Re: [PATCH 6/8] PCI/AER: Add AER sysfs attributes for ratelimits

[Date Prev][Date Next][Thread Prev][Thread Next][Date Index][Thread Index]

 



On Tue, 14 Jan 2025 23:42:58 -0800
Jon Pan-Doh <pandoh@xxxxxxxxxx> wrote:

> Allow userspace to read/write ratelimits per device. Create aer/ sysfs
> directory to store them and any future aer configs.
> 
> Tested using aer-inject[1] tool. Configured correctable log/irq ratelimits
> to 5/10 respectively. Sent 12 AER errors.
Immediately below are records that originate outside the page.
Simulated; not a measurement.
{"formula": "SrBi2Nb2O9", "space_group": "Cmc2_1", "property": "surface energy and band edges", "of": {"face": "(1 0 0)", "termination": "half a plane of O, with Bi at 1.25 Å beneath it as cut"}, "method": {"name": "r²SCAN on a slab, with HSE06 for the band edges that are marked so", "program": "dft", "known_error": "In our tests on ten faces, ionisation energies were on average 0.4 eV off in HSE06 and 0.8 in r²SCAN, and up to 1.1 and 1.7 too low (MgO), and seven faces' affinities 0.3 and 0.4 eV off on average, and up to 0.9 and 1.2; the surface energy is untested."}, "notes": ["The band edges are the crystal's own, and leave out the face's states in the gap.", "The cut leaves half of one plane on each side, and a face that ends in a whole plane can have very different values.", "The cut breaks 25.7 Bi–O (2.23 to 2.67 Å) bonds per nm², for the two new faces together.", "The slab is bare and stoichiometric. A learned potential (PET-OMat) chose its cut and starting positions, from which r²SCAN relaxed it, with its middle held. A reconstruction may have been missed."], "structure": {"cell": {"a": 24.981, "b": 5.573, "c": 5.591}, "sites": [["Sr", "4a", 0, 0.25, 0], ["Bi", "8b", 0.1998, 0.2188, 0.078], ["Nb", "8b", 0.0835, 0.2504, 0.4966], ["O", "4a", 0, 0.297, 0.4636], ["O", "8b", 0.0675, 0.0188, 0.7378], ["O", "8b", 0.0847, 0.4754, 0.1987], ["O", "8b", 0.1567, 0.1833, 0.4613], ["O", "8b", 0.2501, 0.479, 0.2829]], "relaxed_in": "r²SCAN", "starting_structure": "a calculated one from the Materials Project", "slab": {"atoms": 56, "thickness_A": 25.0, "surface_cell": {"a": 5.57, "b": 5.59, "gamma": 90.0}}}, "values": {"surface_energy_J_per_m2": 0.94, "ionisation_energy_eV": 7.86, "electron_affinity_eV": 5.04, "ionisation_energy_hse06_eV": 8.48, "electron_affinity_hse06_eV": 4.84, "gap_at_face_eV": 2.64, "filled_surface_states_above_valence_top_eV": 0.17, "tensile_surface_stress_averaged_over_directions_N_per_m": -0.7, "outer_atoms_move_out_from_slab_middle_A": {"O": 0.02}}, "ground_state": {"method": "r²SCAN", "program": "dft", "energy_above_hull_meV_per_atom": 0, "magnetic_order": "none"}, "notes_on_the_results": {"notes": ["The values leave out spin–orbit coupling, which takes the crystal's gap from 2.82 to 2.84 eV, and can move both band edges.", "The remaining notes are on the crystal's structure and ground state.", "Without spin–orbit coupling, a wide gap in r²SCAN of an oxide of Bi is typically within about 10% of the measured edge of absorption."]}, "run_times": {"this_property": ["The learned potential PET-OMat, first guess at the structure, which DFT may not use (28 atoms): 8 s on 4 vCPUs (Intel Xeon).", "The learned potential PET-OMat, screening and relaxations of candidate slabs, 4 runs: from 2.3 min (at most 128 atoms, 1 face) to 8.3 min (at most 128 atoms, 13 faces) on 16 vCPUs, summing to 18 min.", "r²SCAN relaxation in a fixed cell (56 atoms, 6 k-points, cell with vacuum, 10 steps): 5 s on one H100 GPU.", "r²SCAN relaxation in a fixed cell (56 atoms, 6 k-points, cell with vacuum, 10 steps): 83 s on 16 vCPUs (AMD EPYC).", "r²SCAN single point, 3 runs: from 80 s (28 atoms, 40 k-points) to 2.3 min (56 atoms, 8 k-points, cell with vacuum) on 4 vCPUs (Intel Xeon), summing to 4.9 min.", "r²SCAN relaxation in a fixed cell, 6 runs (cell with vacuum): from 16 s (28 atoms, 9 k-points, 6 steps) to 3.5 min (140 atoms, 6 k-points, 13 steps) on 16 vCPUs (AMD EPYC), summing to 7.9 min.", "r²SCAN single point, 5 runs (cell with vacuum): from 25 s (56 atoms, 16 k-points) to 73 s (140 atoms, 8 k-points) on 16 vCPUs (AMD EPYC), summing to 3.8 min.", "r²SCAN single point, 6 runs: from 21 s (28 atoms, 9 k-points, cell with vacuum) to 36 s (56 atoms, 3 k-points, cell with vacuum) on 4 vCPUs (AMD EPYC), summing to 3.0 min.", "r²SCAN single point with band energies, 4 runs (cell with vacuum): from 61 s (56 atoms, 16 k-points, bands at 28 k-points) to 5.0 min (140 atoms, 8 k-points, bands at 18 k-points) on 16 vCPUs (AMD EPYC), summing to 9.4 min.", "r²SCAN single point with band energies (28 atoms, 36 k-points, bands at 1 k-point): 23 s on 4 vCPUs (AMD EPYC).", "HSE06 single point (28 atoms, 36 k-points): 54 s on 16 vCPUs (AMD EPYC).", "HSE06 single point with band energies (28 atoms, 36 k-points, bands at 1 k-point): 72 s on 16 vCPUs (AMD EPYC).", "HSE06 single point, 3 runs (cell with vacuum): from 54 s (28 atoms, 9 k-points) to 98 s (56 atoms, 3 k-points) on 16 vCPUs, summing to 4.0 min.", "Together these used 13 vCPU-hours and 5 s of an H100.", "These runs were for 4 cuts of its faces together."]}}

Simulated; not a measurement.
{"formula": "Ti3CrB4", "space_group": "Pmmm", "property": "orbital make-up of the electronic states", "method": {"name": "r²SCAN, with Löwdin's projections of the states", "program": "our DFT code", "known_error": "In our tests on 61 crystals, our DFT code and VASP agreed within 0.05 eV on a centre and 1 point on a share nine times in ten, but another choice of orbitals often changes a share by 10 to 60% of itself, and typically moves a centre by 0.1 eV, or by 0.3 for an early metal's d and 0.7 for a metal's p."}, "notes": ["Our DFT code projects the states on free atoms' orbitals, made orthogonal by Löwdin's method, and our own script averages over energy, so counts and shares are approximate.", "A shell's centre is the mean energy of the middle 80% of its filled states, over all its element's atoms, and its marks are the means around their 10% and 90% points. Its count includes its share of the bonds, so a formally empty shell has one too.", "Energies are from the Fermi level, and states are counted down to −17 eV. A shell may have gaps between its marks, so its centre is a mean and needn't be a level. Weight in a distant band can pull a mark far out, and the centre too.", "Densities of states are of both spins, and are converged to about 5%, except beside narrow peaks and in dips. Those at the Fermi level are averaged over about 0.1 eV, so beside a steep edge they take in its tail.", "The rest of the states lies in shells that aren't named, such as most elements' outer s, or in no orbital, as between the atoms. Most metals' empty p shells aren't projected on, so their neighbours' counts and shares take in part of that weight.", "The remaining notes are on the crystal's structure and ground state.", "r²SCAN puts the magnetic metals Cr, Fe and Co too low in energy beside many of their compounds, so one that has been made can seem unstable, most of all where that element is among its competing phases.", "r²SCAN can give a metal moments that are too large, or that the real one lacks, and can choose the wrong order."], "caution": "The crystal's structure or ground state is in some doubt; see the notes after the results.", "structure": {"cell": {"a": 3.028, "b": 3.202, "c": 8.275}, "sites": [["Ti", "1a", 0, 0, 0], ["Ti", "2s", 0.5, 0, 0.3137], ["Cr", "1g", 0, 0.5, 0.5], ["B", "2r", 0, 0.5, 0.2162], ["B", "2t", 0.5, 0.5, 0.1064]], "relaxed_in": "r²SCAN", "starting_structure": "a calculated one, made by putting other elements into a structure from the Materials Project or the Crystallography Open Database and relaxing it with the learned potential PET-OMat"}, "values": {"filled_shells": {"Ti 3d": {"electrons_per_atom": 2.8, "centre_eV": -2.22, "lower_mark_eV": -6.2, "upper_mark_eV": -0.4}, "Cr 3d": {"electrons_per_atom": 5.0, "centre_eV": -1.58, "lower_mark_eV": -3.1, "upper_mark_eV": -0.5}, "B 2p": {"electrons_per_atom": 2.6, "centre_eV": -4.22, "lower_mark_eV": -8.8, "upper_mark_eV": -1.6}}, "states_at_the_fermi_level_per_eV_per_atom": 0.31, "mean_states_per_eV_per_atom_in_ranges_from_the_fermi_level": {"−1.5 to 0 eV": 0.58, "−0.3 to 0 eV": 0.35, "0 to 0.3 eV": 0.31, "0 to 1.5 eV": 0.34}, "shares_at_the_fermi_level_percent": {"Ti 3d": 58, "Cr 3d": 30, "B 2p": 9, "the rest": 3}, "states_at_the_fermi_level_per_eV_per_atom_of_its_element": {"Ti 3d": 0.48, "Cr 3d": 0.74, "B 2p": 0.055}}, "ground_state": {"method": "r²SCAN", "program": "our DFT code", "energy_above_hull_meV_per_atom": 42, "magnetic_order": "ferromagnetic", "kind_of_order_is_decided_in_this_method": false}, "notes_on_the_results": {"notes": ["Within 1.5 eV of the Fermi level the density of states, per eV and atom and averaged over about 0.1 eV, is highest (0.75) at −1.10 eV. Within 1.5 eV of the Fermi level it is lowest (0.26) at +0.75 eV.", "The remaining notes are on the crystal's structure and ground state.", "The magnetic order is undecided, since the lowest states are too close to rank with confidence."]}, "run_times": {"this_property": ["Our DFT code, r²SCAN single point with density of states (8 atoms, 660 k-points, 3,520-point k-mesh for the density of states, spin-polarised): 33 s on 16 vCPUs (AMD EPYC)."]}}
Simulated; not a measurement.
{"formula": "KCdAu3(CN)6", "space_group": "P312", "property": "orbital make-up of the electronic states", "method": {"name": "r²SCAN, with Löwdin's projections of the states", "program": "our DFT code", "known_error": "In our tests on 61 crystals, our DFT code and VASP agreed within 0.05 eV on a centre and 1 point on a share nine times in ten, but another choice of orbitals often changes a share by 10 to 60% of itself, and typically moves a centre by 0.1 eV, or by 0.3 for an early metal's d and 0.7 for a metal's p."}, "notes": ["Our DFT code projects the states on free atoms' orbitals, made orthogonal by Löwdin's method, and our own script averages over energy, so counts and shares are approximate.", "A shell's centre is the mean energy of the middle 80% of its filled states, over all its element's atoms, and its marks are the means around their 10% and 90% points. Its count includes its share of the bonds, so a formally empty shell has one too.", "What a shell has below the lowest energy that is counted, as in the 2s bands of N, O and F, is left out, so its count can be short.", "In our tests against measurement (in arXiv:1505.05245 and arXiv:2007.11150), r²SCAN put the d states of Zn and Cd 1.6 to 3.2 eV too high.", "Energies are from the valence-band top, and states are counted down to −12 eV, or −17 for K 3p and Cd 4d. A shell may have gaps between its marks, so its centre is a mean and needn't be a level. Weight in a distant band can pull a mark far out, and the centre too.", "The shares of the highest filled and the lowest empty state are means over any states that are degenerate with them. Those within 0.3 eV can differ, since a flatter band nearby can outweigh that state.", "These states are calculated without spin–orbit coupling, which would split Au 5d.", "The remaining notes are on the crystal's structure and ground state.", "The gap in r²SCAN is typically 20 to 30% too narrow, by our tests.", "With spin–orbit coupling a gap in r²SCAN is usually too narrow, so it needn't be nearer the real one than the gap without."], "caution": "Some of these results are doubtful; see the notes after them.", "structure": {"cell": {"a": 6.833, "c": 8.27}, "sites": [["K", "1a", 0, 0, 0], ["Cd", "1c", "1/3", "2/3", 0], ["Au", "3k", 0.8296, 0.1704, 0.5], ["C", "6l", 0.3366, 0.0257, 0.2921], ["N", "6l", 0.0633, 0.392, 0.1707]], "relaxed_in": "r²SCAN", "starting_structure": "a measured one from the Crystallography Open Database"}, "values": {"filled_shells": {"K 3p": {"electrons_per_atom": 6.0, "centre_eV": -12.4, "lower_mark_eV": -12.4, "upper_mark_eV": -12.4}, "Cd 4d": {"electrons_per_atom": 9.9, "centre_eV": -7.05, "lower_mark_eV": -7.9, "upper_mark_eV": -4.7}, "Au 5d": {"electrons_per_atom": 9.5, "centre_eV": -2.69, "lower_mark_eV": -5.5, "upper_mark_eV": -1.6}, "C 2p": {"electrons_per_atom": 2.5, "centre_eV": -3.99, "lower_mark_eV": -7.5, "upper_mark_eV": -2.4}, "N 2p": {"electrons_per_atom": 3.7, "centre_eV": -3.61, "lower_mark_eV": -6.5, "upper_mark_eV": -2.0}}, "shares_within_0.3_eV_of_the_valence_band_top_percent": {"Au 5d": 52, "C 2p": 7, "N 2p": 3, "the rest": 38}, "shares_within_0.3_eV_of_the_conduction_band_bottom_percent": {"N 2p": 29, "C 2p": 28, "Au 5d": 1, "the rest": 42}, "shares_of_the_highest_filled_state_percent": {"Au 5d": 52, "C 2p": 8, "N 2p": 3, "the rest": 37}, "shares_of_the_lowest_empty_state_percent": {"N 2p": 30, "C 2p": 28, "the rest": 42}}, "ground_state": {"method": "r²SCAN", "program": "our DFT code", "energy_above_hull_meV_per_atom": 248, "magnetic_order": "none"}, "notes_on_the_results": {"notes": ["The highest energy at which K 3p holds most of the states is −12.38 eV, and the next band begins 3.40 eV above that.", "The rest of the states lies in shells that aren't named, such as most elements' outer s, or in no orbital, as between the atoms. At the conduction-band bottom it is so large that the named shells are a poor description. Most metals' empty p shells aren't projected on, so their neighbours' counts and shares take in part of that weight."]}, "run_times": {"this_property": ["Our DFT code, r²SCAN single point with density of states (17 atoms, 75 k-points, 700-point k-mesh for the density of states): 28 s on 16 vCPUs (AMD EPYC)."]}}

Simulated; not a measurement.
{"formula": "Sc5Pt2Te2", "space_group": "Cmce", "property": "orbital make-up of the electronic states", "method": {"name": "r²SCAN, with Löwdin's projections of the states", "program": "our DFT code", "known_error": "In our tests on 61 crystals, our DFT code and VASP agreed within 0.05 eV on a centre and 1 point on a share nine times in ten, but another choice of orbitals often changes a share by 10 to 60% of itself, and typically moves a centre by 0.1 eV, or by 0.3 for an early metal's d and 0.7 for a metal's p."}, "notes": ["Our DFT code projects the states on free atoms' orbitals, made orthogonal by Löwdin's method, and our own script averages over energy, so counts and shares are approximate.", "A shell's centre is the mean energy of the middle 80% of its filled states, over all its element's atoms, and its marks are the means around their 10% and 90% points. Its count includes its share of the bonds, so a formally empty shell has one too.", "Energies are from the Fermi level, and states are counted down to −12 eV, or −17 for Sc 3d, Te 5s and Te 5p. A shell may have gaps between its marks, so its centre is a mean and needn't be a level. Weight in a distant band can pull a mark far out, and the centre too.", "Densities of states are of both spins, and are converged to about 5%, except beside narrow peaks and in dips. Those at the Fermi level are averaged over about 0.1 eV, so beside a steep edge they take in its tail.", "The rest of the states lies in shells that aren't named, such as most elements' outer s, or in no orbital, as between the atoms. Most metals' empty p shells aren't projected on, so their neighbours' counts and shares take in part of that weight.", "The d shell of Sc is wide enough to take in part of the neighbours' states, so its weight in the filled states and at the Fermi level can be too high.", "These states are calculated without spin–orbit coupling, which would split Pt 5d and Te 5p."], "caution": "The crystal's structure or ground state is in some doubt; see the notes after the results.", "structure": {"cell": {"a": 14.539, "b": 7.457, "c": 7.465}, "sites": [["Sc", "4a", 0, 0, 0], ["Sc", "16g", 0.116, 0.1606, 0.3396], ["Pt", "8f", 0, 0.1365, 0.6352], ["Te", "8d", 0.2077, 0, 0]], "relaxed_in": "r²SCAN", "starting_structure": "a guess, made by putting other elements into another crystal's structure, and relaxing or resizing it with learned potentials"}, "values": {"filled_shells": {"Sc 3d": {"electrons_per_atom": 1.8, "centre_eV": -2.25, "lower_mark_eV": -5.0, "upper_mark_eV": -0.2}, "Pt 5d": {"electrons_per_atom": 8.9, "centre_eV": -3.8, "lower_mark_eV": -4.7, "upper_mark_eV": -2.8}, "Te 5s": {"electrons_per_atom": 1.7, "centre_eV": -12.28, "lower_mark_eV": -12.7, "upper_mark_eV": -10.5}, "Te 5p": {"electrons_per_atom": 4.7, "centre_eV": -3.91, "lower_mark_eV": -5.4, "upper_mark_eV": -2.2}}, "states_at_the_fermi_level_per_eV_per_atom": 0.61, "mean_states_per_eV_per_atom_in_ranges_from_the_fermi_level": {"−1.5 to 0 eV": 0.52, "−0.3 to 0 eV": 0.75, "0 to 0.3 eV": 0.79, "0 to 1.5 eV": 0.91}, "shares_at_the_fermi_level_percent": {"Sc 3d": 73, "Te 5p": 4, "Pt 5d": 4, "the rest": 19}, "states_at_the_fermi_level_per_eV_per_atom_of_its_element": {"Sc 3d": 0.81, "Pt 5d": 0.098, "Te 5s": 0.011, "Te 5p": 0.1}}, "ground_state": {"method": "r²SCAN", "program": "our DFT code", "energy_above_hull_meV_per_atom": 0, "magnetic_order": "antiferromagnetic", "kind_of_order_is_decided_in_this_method": false}, "notes_on_the_results": {"notes": ["Within 1.5 eV of the Fermi level the density of states, per eV and atom and averaged over about 0.1 eV, is highest (1.59) at +1.15 eV. Within 1.5 eV of the Fermi level it is lowest (0.033) at the lower end of that range.", "The remaining notes are on the crystal's structure and ground state.", "The magnetic order is undecided, since the lowest states are too close to rank with confidence. DFT often gives a metal weak moments that the real one lacks, so this one's may not be real."]}, "run_times": {"this_property": ["Our DFT code, r²SCAN single point with density of states (36 atoms, 75 k-points, 405-point k-mesh for the density of states, spin-polarised): 2.4 min on 16 vCPUs (AMD EPYC)."]}}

Observed 5 errors logged while
> AER stats (cat /sys/bus/pci/devices/<dev>/aer_dev_correctable) shows 11
> (1 masked).
> 
> Before: CEMsk: BadTLP-
> After:  CEMsk: BadTLP+.
> 
> [1] https://git.kernel.org/pub/scm/linux/kernel/git/gong.chen/aer-inject.git
> 
> Signed-off-by: Jon Pan-Doh <pandoh@xxxxxxxxxx>
> ---
>  .../testing/sysfs-bus-pci-devices-aer_stats   | 32 +++++++++++
>  Documentation/PCI/pcieaer-howto.rst           |  4 +-
>  drivers/pci/pci-sysfs.c                       |  1 +
>  drivers/pci/pci.h                             |  1 +
>  drivers/pci/pcie/aer.c                        | 56 +++++++++++++++++++
>  5 files changed, 93 insertions(+), 1 deletion(-)
> 
> diff --git a/Documentation/ABI/testing/sysfs-bus-pci-devices-aer_stats b/Documentation/ABI/testing/sysfs-bus-pci-devices-aer_stats
> index d1f67bb81d5d..c680a53af0f4 100644
> --- a/Documentation/ABI/testing/sysfs-bus-pci-devices-aer_stats
> +++ b/Documentation/ABI/testing/sysfs-bus-pci-devices-aer_stats
> @@ -117,3 +117,35 @@ Date:		July 2018
>  KernelVersion:	4.19.0
>  Contact:	linux-pci@xxxxxxxxxxxxxxx, rajatja@xxxxxxxxxx
>  Description:	Total number of ERR_NONFATAL messages reported to rootport.
> +
> +PCIe AER ratelimits
> +----------------------------

Purely from an rst formatting point of view (this gets picked up in the docs
build) --- should extend I think only under the text.

> +
> +These attributes show up under all the devices that are AER capable. Provides
> +configurable ratelimits of logs/irq per error type. Writing a nonzero value
> +changes the number of errors (burst) allowed per 5 second window before
> +ratelimiting. Reading gets the current ratelimits.
> +
> +What:		/sys/bus/pci/devices/<dev>/aer/ratelimit_cor_irq
> +Date:		Jan 2025
> +KernelVersion:	6.14.0
> +Contact:	linux-pci@xxxxxxxxxxxxxxx, pandoh@xxxxxxxxxx
> +Description:	IRQ ratelimit for correctable errors.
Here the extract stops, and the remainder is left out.